_EXERCISE BRIEF:_
Among the entries below, please repeat exactly and only the lines from the line containing "adsorption-induced change in" to the line containing "computed E_gap (at", both lines included.

Stored data entries
We ran r2SCAN+U shifted to the HSE06 gap on nickel(II) diselenite (NiSe$_2$O$_5$) (Pbcn) and found that its n (E ∥ a, λ = 589 nm) is 2.06, its refractive index along the b axis at 589 nm is 2.11 and its refractive index at 589 nm for light polarized along c is 2.01. We ran r2SCAN+rVV10 shifted to the HSE06 gap on C$_9$H$_7$BrN$_2$O$_4$ (P2$_1$) and found that its refractive index n at 24° from [100] (λ = 589 nm) is 1.63, its refractive index along the b axis at 589 nm is 1.83 and its refractive index at 23° from [001] at a wavelength of 589 nm is 1.97.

Simulation summary

formula	space group	case	functional	result
Ti7VC2N6	P1, No. 1	neutral vacancy on the Ti sublattice (site 6 of 7), 32-site supercell, all Δμ = 0 relative to the elemental phases	r²SCAN	defect formation enthalpy ΔH_f 5.18 eV
ScTaCo2Bi2	Pmn2_1, No. 31	-	PBEsol	computed maximum gap around the Fermi energy 0.767 eV; computed energy gap between occupied and unoccupied states 0.767 eV
SrMgCu2Zn2	P-3m1, No. 164	-	TM	density of electronic states g(E) within roughly 0.2 eV on either side of the Fermi level 0.455 states/eV per atom
Co2Pt2NiAl	-	slab cut parallel to the (010) plane, thickness ≈ 7 Å, indices referred to the ordered cell, Fe substituted for the outermost Al	HISS	density of electronic states g(E) within roughly 0.2 eV on either side of the Fermi level 0.249 states/eV per atom; spin polarisation near the Fermi level -5.09 %; highest spin magnetic moment among all atomic sites 3.484 μ_B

{"compound": "(10-10)-oriented Al3MnSc3Si2 surface", "space_group": "P-62m, #189", "system": "film thickness 11.4 Å", "method": "HSE06", "remark": "not the ground state", "density of states N(E) averaged over approximately E_F ± 0.2 eV [states/eV per atom]": 0.331, "electron spin polarization in an energy window around E_F [%]": -41.00, "maximum spin magnetic moment on a single atom [μB]": 3.531}
{"compound": "(111)-oriented Co8N surface", "space_group": "Fm-3m, #225", "system": "film thickness 4.1 Å", "method": "r2SCAN", "density of states N(E) averaged over approximately E_F ± 0.2 eV [states/eV per atom]": 0.826, "maximum spin magnetic moment on a single atom [μB]": 2.110}
{"compound": "(100)-oriented Sn2Al2Sr3 surface", "space_group": "Immm, #71", "system": "film thickness 6.7 Å", "method": "PBEsol", "density of states N(E) averaged over approximately E_F ± 0.2 eV [states/eV per atom]": 0.783}
{"compound": "(101)-oriented InCo2Nb2 surface", "space_group": "P4/mbm, #127", "system": "film thickness 8.4 Å", "method": "MS-B86bl", "density of states N(E) averaged over approximately E_F ± 0.2 eV [states/eV per atom]": 0.817}
{"compound": "(110)-oriented RhCaN surface", "space_group": "P4/mmm, #123", "system": "film thickness 12.6 Å", "method": "r2SCAN", "density of states N(E) averaged over approximately E_F ± 0.2 eV [states/eV per atom]": 0.371}
{"compound": "HfMoN2", "space_group": "Pnma", "system": "(100) surface, 13.6 Å film", "method": "r2SCAN", "density of states N(E) averaged over approximately E_F ± 0.2 eV [states/eV per atom]": 0.305}
{"compound": "In3Mg2Ca3", "space_group": "Immm, #71", "method": "LDA", "density of states N(E) averaged over approximately E_F ± 0.2 eV [states/eV per atom]": 0.440}
{"compound": "AlAuTa2", "space_group": "P4mm, #99", "method": "r2SCAN", "density of states N(E) averaged over approximately E_F ± 0.2 eV [states/eV per atom]": 0.494, "average Fermi velocity [10⁵ m/s]": 4.100}
{"compound": "AlZn2MgCa", "space_group": "I-4m2, #119", "method": "HSE06", "density of states N(E) averaged over approximately E_F ± 0.2 eV [states/eV per atom]": 0.425}
{"compound": "Au4Fe", "system": "(101)-oriented slab, thickness ≈ 8 Å, indexed as {551} in the underlying cubic cell, Hg substituted for the outermost Au", "method": "LDA", "density of states N(E) averaged over approximately E_F ± 0.2 eV [states/eV per atom]": 0.733, "electron spin polarization in an energy window around E_F [%]": -55.44, "maximum spin magnetic moment on a single atom [μB]": 2.905}
{"compound": "IrCoNi2Al4", "space_group": "I4mm", "method": "PBEsol", "density of states N(E) averaged over approximately E_F ± 0.2 eV [states/eV per atom]": 0.548, "G_VRH [GPa]": 68.51, "Hill-averaged Young's modulus [GPa]": 183.8, "c11 [GPa]": 321.3, "c12 [GPa]": 75.63, "c13 [GPa]": 181.6}
{"compound": "SmTl", "space_group": "Pm-3m", "system": "(110) surface, 5.5 Å film", "method": "PBEsol", "density of states N(E) averaged over approximately E_F ± 0.2 eV [states/eV per atom]": 5.676, "electron spin polarization in an energy window around E_F [%]": 88.49, "maximum spin magnetic moment on a single atom [μB]": 5.821}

DFT results

We ran PET-OMAD-S (machine-learned potential) on a neutral Ru-on-Al antisite in RuPdGaAl in Pmmm (32-atom cell, from the pure elements) and found that its E_form is 3.15 eV.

Simulation summary

Q: What does r²SCAN+rVV10 give for SnTl2Te3 in Pnma?
A: The calculated bandgap is 0.57 eV.

Q: What does r²SCAN give for ZnBiBa2O6 in Fm-3m?
A: The bulk modulus B_0 is 109 GPa.

Task: estimate the r²SCAN result for HfPdAg in P4/nmm.
Answer: optical dielectric constant (real part, 633 nm) 8.3 and absorptive part ε_2 of the complex permittivity for 633 nm light 14

Q: What does r²SCAN give for ZnAg6Mg8 in R-3?
A: The per-atom electron population of the occupied Ag(4d) states is 9.9, the occupied Ag 4d band centre relative to E_F is -5.37 eV, the per-atom electron population of the occupied Zn(3d) states is 10 and the occupied Zn 3d band centre relative to E_F is -7.50 eV.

{"compound": "Ca2YS3", "space_group": "P-3m1", "method": "SCAN+rVV10", "V/N [Å³ per atom]": 22.1}
{"compound": "HfZr2Pt3Sn3", "space_group": "Amm2", "method": "r2SCAN meta-GGA", "V/N [Å³ per atom]": 19.8}
{"compound": "Au2GaScO6", "space_group": "P2/m, No. 10", "method": "HISS+SOC", "calculated minimum direct energy gap [eV]": 3.664}
{"compound": "Ti6N", "space_group": "P-31m", "system": "+0.5% biaxial strain in the (0001) plane", "method": "HSE06 hybrid DFT", "lowest optical phonon frequency at Γ (imaginary shown as negative) [cm^-1]": 178.0}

Ti(NMe2)4 adsorbed on 4H-SiC(0001), with one H on each top Si atom, molecular adsorbate, areal density 1.02 nm⁻²
functional: r2SCAN+rVV10
Bader net charge on the adsorbed molecule or its fragments: -0.01 e
adsorption-induced change in vacuum level, ΔE_vac: -0.06 eV

the reaction SiHBr3* → SiBr3* + H* on Mo(321)
functional: rev-vdW-DF2
remark: this method missed its lab check; it probably has a faster way to split; only an estimate, as no saddle converged; a reactant or product has no intact minimum
energy of the activated complex relative to the reactant in the gas phase: -1.02 eV

gallium-doped Hf0.5Zr0.5O2 in the polar Pca2_1 phase, Ga on 12.5% of cation sites with compensating V_O on 3.12% of O sites, zero pressure, single Hf14Zr14Ga4O62 SQS realization, uniform (no nucleation or domain walls) switching via Pbcm with through-plane O displacement past the cations
functional: r2SCAN+rVV10
remark: includes an atom's hop to another site
cell volume per cation at the saddle point: 32.49 Å3
computed E_gap (at the transition state): 3.97 eV

amorphous In-Ga-Zn oxide (In:Ga:Zn = 1:1:2), Ga atom (neighbours O at 1.83, 1.84, 1.87 and 1.95 Å; nearest metal Zn at 2.81 Å; 4.54 Å from the defect) at an O vacancy (charge +1; the missing O was bonded to 1 In, 1 Ga and 2 Zn; nearest metals Ga at 1.9 Å, Zn at 1.9 Å, In at 2.1 Å, Zn at 2.4 Å and In at 3.3 Å)
functional: HSE06 on r2SCAN geometries
remark: a learned potential made the glass; it may ionize in a larger cell; this form is never the stable one in HSE06
s-channel spin population in the atom's projector augmented-wave sphere: 0.005 electrons
l = 1 projected spin population in the atom's PAW augmentation sphere: 0.004 electrons
local d spin magnetization in the PAW sphere: 0.000 electrons

gas-phase reaction SiI3 → SiI2 + I
functional: PBE0-D3(BJ)
bond dissociation enthalpy, ΔH_298: 168.2 kJ mol⁻¹
molar reaction entropy Δ_rS_m at 298 K and 1 bar: 126 J/(mol K)

vacuum-separated Hf0.5Zr0.5O2 (010) slab containing 7 cation layers and constructed from the monoclinic structure (space group P21/c), alternating Hf and Zr planes, bare surfaces
functional: one-shot HSE06 on r2SCAN+rVV10 orbitals and geometries
remark: not checked against measurements; the k-mesh can miss a band edge
mean IE of the two faces: 8.98 eV
mean of the top- and bottom-surface EAs: 3.69 eV
computed E_gap (counting any surface states): 5.29 eV

cubic Al3Sc (scandium trialuminide) (Pm-3m), Co_{Al}
functional: optB86b-vdW on r2SCAN geometries
local magnetic moment on Co: 0.0 Bohr magnetons

bare Ir(111), N atom (in N2; bonded to N) of reacted N2O (split into N2 (on Ir) and O (on Ir)), coverage 0.98 per nm²
functional: r2SCAN ΔSCF on r2SCAN+rVV10 geometries
remark: other products may be lower
N 1s XPS peak position on a Fermi-referenced binding-energy scale calibrated with one measured line: 398.95 eV

gaseous Ru(allyl)2(CO), name: bis(allyl)(carbonyl)ruthenium
functional: B2GP-PLYP-D3(BJ)//ωB97X-D3(BJ)
remark: not checked against measurements
VIE: 7.89 eV
IE_ad: 7.00 eV
E(neutral) − E(anion) with both at the neutral equilibrium geometry: 0.53 eV
EA_ad: 0.93 eV
VDE of the anion: 1.33 eV

hydroxylated m-ZrO2(-111) slab with 4.5 bridge-bonded OH per nm² of surface, O atom (in C2F3O2; bonded to C, and to Zr of the surface; one of 2 alike) of the adsorbed product of the step OH* + CF3COOH → O2CCF3* + H2O, coverage 0.75 × 10¹⁴ cm⁻²
functional: PBEsol ΔSCF on r2SCAN+rVV10 geometries
remark: not checked against measurements; the product may have lower forms
ΔE_B(O 1s) relative to C-bonded O in CF3COOH gas: -2.36 eV

α-quartz SiO2 (P3221), B on Si's site, charge 0, spin 1/2, about C1 symmetry, nucleus: Si with 4 O at 1.61 to 1.62 Å, 3.54 Å from the atom with the most spin
functional: r2SCAN on HSE06 geometries
Voronoi spin population of the atom: 0.000 electrons

gaseous MoOCl(NH2), name: amidochlorooxomolybdenum
functional: ωB97M-V//ωB97X-D3(BJ)
remark: a ground state's spin is unsure
2S+1 (ground state): 3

| Crystal | Symmetry | System | Theory | Remark | Result | expt. |
|---|---|---|---|---|---|---|
| NbMoAs2 | Imm2 | - | PBEsol | - | bulk elastic modulus 190 GPa | - |
| NaAsSe$_{2}$ | R$\bar{3}$m | - | PET-OMat-S (machine-learned potential) | - | volume 23.7 A^3/atom | NaAsSe2 (Pc): volume = 25.47 Å³/atom (100 K, diffraction) |
| Ge$_{3}$Si$_{11}$ | R3m | +0.8% [1$\bar{1}$00] uniaxial strain | PBEsol | - | strain-induced change in total energy 0.623 meV/atom; uniaxial stress (+ tensile, − compressive) 1.215 GPa | - |
| In3AlN4 | R-3m | - | PBEsol | - | volume 11.4 A^3/atom | - |
| MgCr$_{2}$SnO$_{6}$ | R3 | - | r2SCAN | - | volume 10.4 A^3/atom | - |
| Ca$_{2}$MnN$_{2}$ | C2/m | - | optB88-vdW | - | maximum local spin moment 1.880 μ_B | - |
| In$_{2}$Al$_{2}$As$_{3}$Bi | Pmm2 | - | PET-OMat-S (machine-learned potential) | without LO-TO splitting | highest phonon wavenumber at q = 0 (without LO–TO splitting) 328 cm^-1 | - |
| orthorhombic InGaAl3As5 | Imm2 | - | r2SCAN | - | lowest ω$_{opt}$(Γ) (< 0 if imaginary) 54.45 cm^-1; mean high-frequency relative permittivity 9.473; direction-averaged n(0) 3.078 | - |
| BaSrSn$_{2}$S$_{4}$ | P2/m | using the BaSrSn$_{2}$Se$_{4}$ cell parameters | PBEsol | - | lowest ω$_{opt}$(Γ) (< 0 if imaginary) -75.16 cm^-1 | - |
| Gd$_{3}$GaC | Pm$\bar{3}$m | - | optPBE-vdW | - | volume 23.8 A^3/atom | - |
| CoNi$_{3}$Fe$_{2}$ | P2/m | - | SevenNet-l3i5 (machine-learned potential) | without LO-TO splitting | highest phonon wavenumber at q = 0 (without LO–TO splitting) 279 cm^-1 | - |
| EuC2 | I4/mmm | - | PET-OMat-S (machine-learned potential) | - | formation energy -0.11 eV atom⁻¹ | EuC2 (phase not stated): formation enthalpy = -37.9 kJ/mol |
| Ca2SSe | P4/mmm | +1.5% biaxial strain in the (001) plane | HSE06 | - | calculated direct gap E$_{g}$,dir 3.262 eV | - |
| Pt$_{4}$InGa$_{3}$Ge$_{4}$ | P$\bar{4}$3m | - | LDA | - | D(E) averaged from about 0.4 eV below to about 0.4 eV above E$_{F}$ 0.324 states/eV per atom | - |
| Zr3SSeTe4 | #156 | +2% biaxial strain in the (0001) plane | rVV10 | - | lowest ω$_{opt}$(Γ) (< 0 if imaginary) 18.73 cm^-1 | - |
| BaPtZn | P6$_{3}$/mmc | ε = +2% along [11$\bar{2}$0], all other strain components zero | HSE06 | - | lowest ω$_{opt}$(Γ) (< 0 if imaginary) 45.95 cm^-1 | - |
| V3Zn6Al2Ga | C2/m | - | PET-OMat-S (machine-learned potential) | without LO-TO splitting | highest phonon wavenumber at q = 0 (without LO–TO splitting) 322 cm^-1 | - |
| In$_{2}$GaPBi$_{2}$ | P3m1 | - | PET-OMat-S (machine-learned potential) | - | volume 33.3 A^3/atom | - |
| Hf$_{3}$SnO$_{8}$ | I$\bar{4}$2m | - | r2SCAN | - | volume 11.2 A^3/atom | - |
| MgCdZn2Te4 | Amm2 | - | PBEsol | - | harmonic mean of the directional hole effective masses 0.276 m₀ | - |
| K2HfRuO6 | Fm-3m | on the lattice of K2NbRuO6 | rev-vdW-DF2+SOC | - | calculated electronic band gap 0.00 eV | - |
| rock-salt NaBr | Fm-3m | - | r2SCAN | - | volume 26.4 A^3/atom | volume = 26.64 Å³/atom (diffraction) |
| MoRh$_{6}$Si | P4/mmm | - | r2SCAN | - | volumetric mass density 11.27 g cm⁻³; mean nearest-neighbour distance 2.676 Å; lattice parameter a 5.358 Å; c-axis length 3.806 Å; Si-site bond length averaged over the 12 nearest neighbours 2.685 Å | - |
| W$_{3}$Fe$_{5}$ | P4/mmm | - | LDA | - | magnetic moment 1.01 μB per atom | - |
Computed values

Crystal, Symmetry, Case, Functional, Ionization potential [eV]
Hg2Cd2ZnSe5, I-4m2, "(001) surface, ending in half a plane of Hg over Se and Cd, from the bulk band edges", HSE06, 5.66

When Na1 O4 V2 (Pmmn, orthorhombic) is calculated with PBE+U, the largest on-site spin moment is 1.840 Bohr magnetons.
We ran LDA on Sr2RuTiO6 (P4/mmm) (-0.8% biaxial strain in the (001) plane) (remark: doubtful) and found that its largest on-site spin moment is 0.191 Bohr magnetons.
We ran mBJ on Al1 F5 Mn1 (Cmcm, orthorhombic) (ferromagnetic) and found that its largest on-site spin moment is 4.697 Bohr magnetons. When Al1 F5 Mn1 (phase not stated) is measured, the ordered moment is 4.05 μB (for Mn, 1.2 K).
When Mn6 Nb1 O12 (R-3, rhombohedral) is calculated with PBE+U, the largest on-site spin moment is 3.950 Bohr magnetons.
We ran r²SCAN on Al1 Cr2 O6 V1 (R3, rhombohedral) (remark: not the ground state) and found that its largest on-site spin moment is 2.475 Bohr magnetons.
We ran SCAN on Cu1 Gd2 O4 (I4/mmm, tetragonal) and found that its largest on-site spin moment is 6.828 Bohr magnetons.
When HfMn6Sn6 (P6/mmm) is calculated with PBEsol, the largest on-site spin moment is 2.244 Bohr magnetons. Experimentally, HfMn6Sn6 (P6/mmm) has an ordered moment of 2.18 μB (powder, for Mn, 2 K, neutron diffraction).
When Co1 Ge1 Na2 O4 (Pmn21, orthorhombic) is calculated with PBEsol, the largest on-site spin moment is 2.490 Bohr magnetons. Experimentally, Co1 Ge1 Na2 O4 (phase not stated) has an ordered moment of 3 μB (for Co, 1.2 K).
We ran HSE06 on Co1 Mn2 O3 (P-3m1, trigonal) and found that its largest on-site spin moment is 4.226 Bohr magnetons.
We ran PBE+U on F6 Fe1 Li1 Na2 (P21/c, monoclinic) and found that its largest on-site spin moment is 4.420 Bohr magnetons.
We ran PBE+U on Eu1 Ge2 Ni1 Pt2 (P63/mmc, hexagonal) and found that its largest on-site spin moment is 6.710 Bohr magnetons.
When Fe1 Ge1 O3 (C2/c, monoclinic) (biaxially strained by +3% in the (001) plane, cell otherwise fixed) is calculated with HSE03, the largest on-site spin moment is 3.476 Bohr magnetons.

DFT results

## low-density a-InGaZnO$_4$ model with ρ = 4.75 g·cm⁻³, O atom (bonded to 2 In and 2 Zn; 3.51 Å from the defect) at an O vacancy (charge 0; the missing O was bonded to 3 In and 1 Ga; nearest metals In at 2.0 Å, Ga at 2.0 Å, In at 2.2 Å, In at 2.5 Å and Zn at 3.5 Å)
LAK on r2SCAN geometries results
remark: such values missed their lab check; a learned potential made the glass
¹⁷O QCC (C_Q): 2.39 MHz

_OUTPUT FOR THIS EXERCISE:_
adsorption-induced change in vacuum level, ΔE_vac: -0.06 eV

the reaction SiHBr3* → SiBr3* + H* on Mo(321)
functional: rev-vdW-DF2
remark: this method missed its lab check; it probably has a faster way to split; only an estimate, as no saddle converged; a reactant or product has no intact minimum
energy of the activated complex relative to the reactant in the gas phase: -1.02 eV

gallium-doped Hf0.5Zr0.5O2 in the polar Pca2_1 phase, Ga on 12.5% of cation sites with compensating V_O on 3.12% of O sites, zero pressure, single Hf14Zr14Ga4O62 SQS realization, uniform (no nucleation or domain walls) switching via Pbcm with through-plane O displacement past the cations
functional: r2SCAN+rVV10
remark: includes an atom's hop to another site
cell volume per cation at the saddle point: 32.49 Å3
computed E_gap (at the transition state): 3.97 eV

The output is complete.